Sandy, Oskar's former foster Mom put us on to this method of training. And it literally saved his life and taught me much in dealing with a fear aggressive, dominant dog. For those of you who aren't familiar with this training - it isn't rocket science. Matter of fact - it is so simple - don't know why I didn't come up with it! Your dog basically has to "work" for anything he or she wants! It teaches them that YOU control the resources - whether it's food, water, toys, treats, affection, walks - whatever - it all comes from YOU. No "free range" feeding is allowed - (the bowl or floor doesn't supply the food - YOU do). Meal times are at specific times - fed by you and/or family members.

So, begins the daily routine for the rest of our lives. By "working" - I mean Oskar has to do something in order to get what he wants. Simple, really. He wants his breakfast - bum has to be sitting on the floor before the bowl goes down. He wants to go out for a pee - gotta sit to get the harness on. (or go into the down position - which is a tough pill for him to swallow - dominant dogs don't like to do "down").

In the early stages, since both daughter and I were leary of Oskar, he bonded with hubby, Ron. Which is fine, but now that created another problem. He felt he had to "guard" Ron - not allow anyone to sit with him or come near him. So, lesson #2 began. Stick with me - it gets real "touchy-feely" here. I swear to God I'm not making this stuff up - we really had to do this.

Ron had to show Oskar that he (Ron) chose me - over him!! (I thought he did that at our wedding ceremony!) And by doing that - we (Ron and I) would sit on the loveseat or sofa and touch each other (okay - no snickering - this is not X rated!) Many times Oskar would try to jump up and wiggle in between us! But each time he did, he was set on the floor. After a few days, Oskar was "invited" up to join us - but he had to remain off to the side - and yep -we're still in the "touchy-feely" stage. But - it taught Oskar that I was #1 with Ron and it's still in place today. Refresher courses are taught, as required.

Also - no sleeping in the human bed! A huge no-no for a dog with dominance issues. Now that Oskar is a bit better with this - we do allow him in for brief spurts - but only because he has "earned" the right to be there.

After 5 years of continuous training and working with him - we have him as good as he's ever going to get. Is he 100%? Nah, not even close. He can be a turd, but he 's our turd. We avoid putting him into situations where we think he will react negatively. But in our home, he and I have a mutual understanding and respect for each other.

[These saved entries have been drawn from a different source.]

Estimates, from a fitted model

Short answer: ML-estimated elastic constant C44 of rubidium nitride (Rb3N) is 1.96 GPa. Reminder to self: ML-estimated elastic constant C44 of calcium scandium aluminum fluoride (Ca2Sc2Al3F19) = 34 GPa. Panel (b): ZrC0.9024N0.0376 [Fm-3m, #225], room-temperature ML-estimated elastic stiffness constant C44 160 GPa.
Estimates, from a fitted model

Columns: ML-estimated volume per atom V₀ [Å³/atom]; ML-estimated bulk modulus K [GPa]; ML-estimated Debye temperature θ_D [kelvin]
LiCo2Mo4O10F4: 12.77, 79, 362
Ni₃Tb₄(SeF)₆: 17.30, 75, 267
Fe₀.₉₉₇Al₁.₉₉₈Cr₀.₀₀₂Be₀.₀₀₃O₄: 9.66, 206, 697
MnH₈C₁₂S₂N₄Cl₂ [P1̄, No. 2]: 13.16, 16.1, 257
RbSnF5: 16.47, 23.0, 242
LiAlC: 10.13, 118, 960
GdTlW₂O₈: 13.83, 111, 291
Sc2Ge3B2Se6: 21.4, 42.2, 248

Estimates, from a fitted model

For each compound: ML-estimated longitudinal acoustic velocity [km/s]; ML-estimated atomic volume [Å³]; ML-estimated Debye θ [K]
Ru2S3: 6.5 15.1 460
VZn0.5B1.5: 8.7 9.5 809
ZrPSe3: 3.37 25 207
Zr0.94Mn0.06: 4.31 23 236
MnGeSe3: 3.28 24 203
Ca3Ir2(SiO4)3 (Ia-3d): 6.8 11.2 551
KCe(FeAs)4: 4.18 19.0 270
I3NaTl2: 2.09 38 109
# Machine-learning estimates for known or invented materials (not simulated directly)

We ran ML-DFT-r2SCAN on Y2C on GaN(000-1) and found that its energy per unit interface area is -1.2 J/m^2.
When Ca5Ag3 on β-Ga2O3(100) is calculated with ML-DFT-r2SCAN, the energy per unit interface area is -3.7 J/m^2.
We ran ML-DFT-r2SCAN on the Pt$_2$Sn$_3$/CdS(0001) contact and found that its energy per unit interface area is 0.7 J/m^2.
We ran ML-DFT-r2SCAN on the CuAl$_2$/CdZnTe$_2$(110) contact and found that its energy per unit interface area is 0.8 J/m^2.
When the ScRh$_3$/diamond(100) contact is calculated with ML-DFT-r2SCAN, the energy per unit interface area is 3.7 J/m^2.
When the Sc$_5$Sn$_3$/4H-SiC(000$\bar{1}$) contact is calculated with ML-DFT-r2SCAN, the energy per unit interface area is 1.4 J/m^2.
When the NbCo$_2$/SiGe(110) contact is calculated with ML-DFT-r2SCAN, the energy per unit interface area is 0.6 J/m^2.
When Ni3Sn4 on Si(111) is calculated with ML-DFT-r2SCAN, the energy per unit interface area is 0.6 J/m^2.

Formula; Symmetry; Case; Theory; E_form [eV]
GdAl4Pd2; Pnnm; neutral Al vacancy, Al-rich; ML-r2SCAN; 1.9
Cu5Ge2Ni; Pbam; neutral Ge vacancy (V_Ge), under germanium-rich conditions; ML-r2SCAN; 0.6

## Mn8Zn3Cu3Ge4Pd6 (#8)
ML-r2SCAN results
estimated band gap: 0.00 eV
# Predictions of a model fitted to DFT for possibly hypothetical materials

When Au6 Sc1 Zr1 [Pmm2] is calculated with ML-r2SCAN, the bulk modulus is 146 GPa.
We ran ML-r2SCAN on Tl2MgTe2 [P3m1] and found that its bulk modulus is 18 GPa.
When the tetragonal Sn(110)/orthorhombic CaSO4(010) contact is calculated with ML-r²SCAN+rVV10 with HSE06 band edges (remark: this method failed a lab check), the n-type barrier height is 4.0 eV.
When Cu6 Sr5 [Cmmm] is calculated with ML-r2SCAN, the E_f is 0.0 eV per atom.
When PdIn2Se4 [P21/c] is calculated with ML-HSE06, the predicted VBM–CBM gap is 1.5 eV.
We ran ML-r2SCAN on a (01-15) slab of As5 Cd3 Nb2 Sb3 Sn3 [R3m] and found that its E_surf is 0.5 J/m2.
When Zn diffusing interstitially in N4 W1 Zn3 [Pmn2_1] (ion charge: 2, path: the easiest) is calculated with ML-HSE06 on a learned potential's paths, the diffusion barrier is 0.3 eV.
When a-ZrMgHfSiOxNy (Zr:Mg:Hf:Si = 32:32:19:17, O:N = 74:26) is calculated with ML-r²SCAN+rVV10 (remark: a learned potential made the glass), the mass per unit volume is 5.4 g/cm^3.
When Sc3InB [Pm-3m] is calculated with ML-r2SCAN, the electrical resistivity at 300 K is 80 μΩ cm.
We ran ML-r²SCAN+rVV10 on amorphous Ba53Al47 oxide (remark: a learned potential made the glass) and found that its mass per unit volume is 4.5 g/cm^3.
When the Ca vacancy (V_Ca) in C1 Ca1 N2 [Pnnm] (in the growth environment that most promotes this defect) is calculated with ML-r²SCAN with HSE06 band edges (remark: further charges may be stable), the formation energy ΔEf with the Fermi level at the center of the bandgap is 3.2 eV.
When Al1 Mg1 Nb1 [P4/nmm] is calculated with ML-r²SCAN+rVV10, the Drude plasma frequency is 4.4 eV.
When the cubic VN(100)/trigonal Mg4Ta2O9(0001) contact is calculated with ML-r²SCAN+rVV10 with HSE06 band edges (remark: this method failed a lab check), the n-type barrier height is 2.7 eV.
We ran ML-r²SCAN+rVV10 with HSE06 band edges on 1L ZrS2 contacted by VN(100) (remark: this method failed a lab check) and found that its n-type barrier height is 0.3 eV.
When Ba2CoSbO6 [C2/m] is calculated with ML-HSE06, the predicted VBM–CBM gap is 2.9 eV.
When the (10-10) surface of AlTi4B3 [P63/mmc] is calculated with ML-r2SCAN, the E_surf is 2.4 J/m2.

Th3Te2 [I4/mmm]
functional: ML-PBEsol+SOC
bulk resistivity at room temperature: 32.5 uOhm cm

C8Fe7Ni4Rh [P6_3/mmc]
functional: ML-r²SCAN
bulk resistivity at room temperature: 56 uOhm cm

Ba2Hg7 [P-3m1]
functional: ML-r²SCAN
bulk resistivity at room temperature: 86 uOhm cm

ScTe6Y [C2]
functional: ML-r²SCAN
bulk resistivity at room temperature: 59 uOhm cm

MnPd3Zn5Zr3 [Pmma]
functional: ML-PBEsol+SOC
bulk resistivity at room temperature: 79 uOhm cm

BaSb2 [P-3m1]
functional: ML-r²SCAN
bulk resistivity at room temperature: 85 uOhm cm

Sc2IrAg [P-6m2]
functional: ML-r²SCAN
bulk resistivity at room temperature: 21.0 uOhm cm

AlCa3Sc3 [Cmcm]
functional: ML-r²SCAN
bulk resistivity at room temperature: 97 uOhm cm

Al3Fe4Si [P1]
functional: ML-r²SCAN
bulk resistivity at room temperature: 85 uOhm cm

Sn3Sr3Zn2 [Cmcm]
functional: ML-r²SCAN
bulk resistivity at room temperature: 77 uOhm cm

B12Ta [Fm-3m]
functional: ML-r²SCAN
bulk resistivity at room temperature: 24.7 uOhm cm

Hf7CrSn2Mo4Pt [Pbcm]
functional: ML-r²SCAN
bulk resistivity at room temperature: 71 uOhm cm

Au3Sb4Te4Zn [P2_13]
functional: ML-r²SCAN
bulk resistivity at room temperature: 82 uOhm cm

Y4Cu7Ge8Au [R3m]
functional: ML-r²SCAN
bulk resistivity at room temperature: 28.8 uOhm cm

Ti15AlV3W4C12 [C2/m]
functional: ML-r²SCAN
bulk resistivity at room temperature: 50 uOhm cm

Ag3Ba6Ir [P2_1/c]
functional: ML-GGA-PBEsol
bulk resistivity at room temperature: 118 uOhm cm

Hf7Zn6 [Fmmm]
functional: ML-r²SCAN
bulk resistivity at room temperature: 78 uOhm cm

Mg6Nb4Ni4Ta5W [Pm]
functional: ML-r²SCAN
bulk resistivity at room temperature: 67 uOhm cm

AlBaPt [P2_13]
functional: ML-GGA-PBEsol
bulk resistivity at room temperature: 50 uOhm cm

Se3Ta2 [C2/m]
functional: ML-PBEsol+SOC
bulk resistivity at room temperature: 176 uOhm cm

Pt2Ta3 [P4/mbm]
functional: ML-GGA-PBEsol
bulk resistivity at room temperature: 53 uOhm cm

Al2B5Co12Dy2Ge12 [P3m1]
functional: ML-GGA-PBEsol
bulk resistivity at room temperature: 37.1 uOhm cm

GeIn2Ni3 [P-6m2]
functional: ML-r²SCAN
bulk resistivity at room temperature: 8.1 uOhm cm

Nb3Ta2W2 [P-62m]
functional: ML-r²SCAN
bulk resistivity at room temperature: 14.9 uOhm cm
Formula	Space group	Functional	Conduction-band spin-splitting constant α [eV Å]
Mg3GeO5	Pmma	ML-r2SCAN + SOC	0.0000
Ca2O(OH)2	P-3m1	ML-r2SCAN + SOC	0.0000
RbLu2TeAsO9	#46	ML-r2SCAN + SOC	0.0843
Ca4PtTi3Si4O20	P-1	ML-r2SCAN + SOC	0.0000
Sr2CeCu2S5	#12	ML-r2SCAN + SOC	0.0000
K2Cu2USe4	C2/m	ML-r2SCAN + SOC	0.0000
ZnTeO3	#14	ML-r2SCAN + SOC	0.0000
NiNbO2N	Pmc21	ML-r2SCAN + SOC	0.1232
MgCdSnO4	Imma	ML-r2SCAN + SOC	0.0000
C20H10Cl2N2	#2	ML-r2SCAN + SOC	0.0000
Sr3GaSb3	#64	ML-r2SCAN + SOC	0.0000
FrAuI2Br2	#14	ML-r2SCAN + SOC	0.0000
Cs6MgBr8	Fm-3m	ML-r2SCAN + SOC	0.0000
CePuH2Br4	#187	ML-r2SCAN + SOC	0.1485
In2Te3Se2	#8	ML-r2SCAN + SOC	0.5922
MgMn3TlReF13	#25	ML-r2SCAN + SOC	0.1230
BiCu3Co4O12	#204	ML-r2SCAN + SOC	0.0000
GaVO4	#5	ML-r2SCAN + SOC	0.0605
Na2GaBr2F13	#4	ML-r2SCAN + SOC	0.0828
Ba2(Se2O5)(SeO3)	#9	ML-r2SCAN + SOC	0.0967
La3BiHf4O14	#166	ML-r2SCAN + SOC	0.0000
Sb2SiNH3F14	#11	ML-r2SCAN + SOC	0.0000
BaIrI4	#21	ML-r2SCAN + SOC	0.1048
C9H20Cl2P2O5Te	P-1	ML-r2SCAN + SOC	0.0000
CaAcLiS3	Cmcm	ML-r2SCAN + SOC	0.0000
BaFeH4	#15	ML-r2SCAN + SOC	0.0000
C8H5FeAgO2S	P21/m	ML-r2SCAN + SOC	0.0000
KSrBeBr5	#15	ML-r2SCAN + SOC	0.0000
Lu2(CN2)3	#167	ML-r2SCAN + SOC	0.0000
Y2Bi4Se6S3	Immm	ML-r2SCAN + SOC	0.0000
CsTl2Sn6Cl15	#113	ML-r2SCAN + SOC	0.2183
ordered Ba0.75Ca0.25S	#123	ML-r2SCAN + SOC	0.0000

What's mine is mine and what's his - is negotiable!

2 comments:

Joan Sinden said...

When I was reading this post I thought of Jackie at several points - especially when you came into your living room and Oscar starting snarling at you - Jackie does that when he's sitting on the couch next to me and my Dad comes into the living room - but at his age and the life he's had - we deal with it by just accepting it and talking to him and saying "what's wrong with grampy? Why can't he come into the living room?" And then Dad sits down in his chair and everything's okay and the snarling stops - our house is full of personalities - and each dog has their own personality that they've brought with them - certainly if that was my 90 pound rottweiller Daisy - I'd have to do something about it! But a 22 pound llasa apso who we can just work around - it's not too big a deal. But you're right about the NILIF program - I've used that with great success with the big dogs - although I have to admit I do let the dogs on the bed regardless - it's one of the main reason I have dogs - so I have something to sleep with.

Joan

Pat said...

That also reminds me of our Sam, who is also a rescue. He started growling at my hubby when he came in our bedroom (Sam's bed is on the floor beside me) and eventually came out of his bed and nipped Gordie on the hand.
We dealt with him the very same way, making sure he knew that Gordie was above him in the pack....I was always the TOP DOG in Sam's eyes and still am, LOL...and now he's fine with both of us.
It's actually funny that a 13 lb. dog actually thinks he's alpha to a 200 lb. man, but they can be little terrors if we let them!
Thankfully my two girls are very submissive and we've had no problems with either of them.